You could also expose synchronise endpoints on the process API directly. The source system would send REST requests directly to the process API to be orchestrated and return the results back.

Figure 3: Typography eliminating experience layer and exposing REST resources via process API

Disadvantages

• A queue could be added in the process layer but would either increase the flow count(s) or add further complexity e.g. one queue for everything, filter after consumed.

• Not suitable for sending data when latency is a concern and guaranteed delivery is required as it is not event driven enabled.

Experience/System Layer

There are scenarios where data orchestration is simply not required, this is possible when the source for the data is the master, meaning it is not possible to enrich the data any further.

Figure 4: Typography eliminating process layer in event driven enabled system

Disadvantages

• It limits ability to perform data enrichment later, potentially adding further development time. (Could be bad practice adding enrichment on the System layer).

• No Process API to handle reply back event if the source system requires data from the end-system.

The process API could also be eliminated when there are synchronous requests originating from the experience layer, the experience API can call the system API directly.

Figure 5: Typography eliminating process layer in system using only synchronise REST APIs

Disadvantages

• It limits ability to perform data enrichment later, potentially adding further development time. (Could be bad practice adding enrichment on the System layer).

• Not suitable for sending data when latency is a concern and guaranteed delivery is required as it is not event driven enabled.

Experience/Process Layer

There are end systems that are highly customisable with well-implemented REST principles and allow you to establish logic within to accept canonical data and map it directly internally. These systems also offer secure OAuth 2.0 security. Basically, the end system can act as a system API.

Figure 6: Typography eliminating system layer in event driven enabled system

Disadvantages

• Mapping to end-system via integration adds more complexity in the process API.

• Mapping via end-system internal flows, if it has that capability, moves part of the integration responsibility to the end-system developers.

• Code duplication can exist when different process APIs need to access the same system resources.
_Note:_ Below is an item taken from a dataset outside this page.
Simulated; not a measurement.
{"formula": "Nb3SeBr6Cl", "space_group": "P3m1", "property": "band gap", "method": {"name": "HSE06, without phonons or spin–orbit coupling, but for the values that name the coupling", "program": "dft", "known_error": "We have no test on such crystals, and in our tests on other compounds of early transition metals HSE06 was usually wider than the measured gap, mostly an edge of absorption, by 0.4 to 1.0 eV."}, "values": {"band_gap_eV": 1.56, "gap_type": "direct", "valence_top_at": "M", "conduction_bottom_at": "M", "least_direct_gap_eV": 1.56, "band_gap_with_spin_orbit_eV": 1.56}, "structure": {"cell": {"a": 7.079, "c": 6.443}, "sites": [["Nb", "3d", 0.1369, 0.8631, 0], ["Se", "1a", 0, 0, 0.29], ["Br", "3d", 0.5018, 0.4982, 0.2259], ["Br", "3d", 0.83, 0.17, 0.7372], ["Cl", "1b", "1/3", "2/3", 0.8051]], "relaxed_in": "r²SCAN+rVV10", "starting_structure": "a calculated one, made by putting other elements into a structure from the Materials Project or the Crystallography Open Database and relaxing it with the learned potential PET-OMat"}, "ground_state": {"method": "r²SCAN+rVV10", "program": "dft", "energy_above_hull_meV_per_atom": 9, "band_gap_eV": 0.91, "magnetic_order": "none"}, "notes_on_the_results": {"notes": ["Spin–orbit coupling doesn't change the gap in r²SCAN on this structure, and so is taken not to change HSE06's."]}, "run_times": {"this_property": ["HSE06 single point with band energies (11 atoms, 80 k-points, bands at 5 k-points): 43 s on 16 vCPUs (AMD EPYC).", "r²SCAN single point, 2 runs (11 atoms): 8 s (48 k-points) and 11 s (162 k-points) on 4 vCPUs.", "r²SCAN single point with band energies (11 atoms, 5×5×5 k-mesh, bands at 75 k-points): 10 s on 16 vCPUs (AMD EPYC).", "r²SCAN single point with band energies (11 atoms, 5×5×5 k-mesh, bands at 29 k-points): 16 s on 4 vCPUs (AMD EPYC).", "r²SCAN+SOC single point with band energies (11 atoms, 80 k-points, with a search for the band edges over many further k-points): 26 s on 16 vCPUs (AMD EPYC).", "Together these used 23 vCPU-minutes.", "Of these, the runs added for a study of the band edges with spin–orbit coupling (methods run: r²SCAN, r²SCAN+SOC) used 12 vCPU-minutes.", "A calculation may also rest on runs that weren't added for it."]}}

In hindsight, this doesn’t mean that the 3 layered approach is now obsolete, there are still plenty of valid reasons to use and is preferable but a cost saving approach might fit better with the needs of the business if cost is a concern. However, if the design is still modular and easily expanded without impacting performance, then it is still within the bounds of following API-led connectivity principles.

Conclusion 

Applying API-led connectivity practices to your integration doesn’t mean it has to be done a specific way but does mean it should be built in such a way where all the components are completely decoupled and can be extended with minimal effort. They should be able to be developed so that many new systems can be added and use the data with no code refactoring and minimal development work. This is especially true in future proofing integrations to take full advantage of A.I. and other business use cases that come next.  

Systems and needs are constantly evolving, having smart integrations have gone from a nice-to-have to an absolute must.

Continuing to build point-to-point integrations without re-use and flexibility may seem like the most cost-effective option upfront but is a very outdated practice. Doing so will inflate the cost later as new features are required due to refactoring, increased API flow count, and can increase maintenance costs.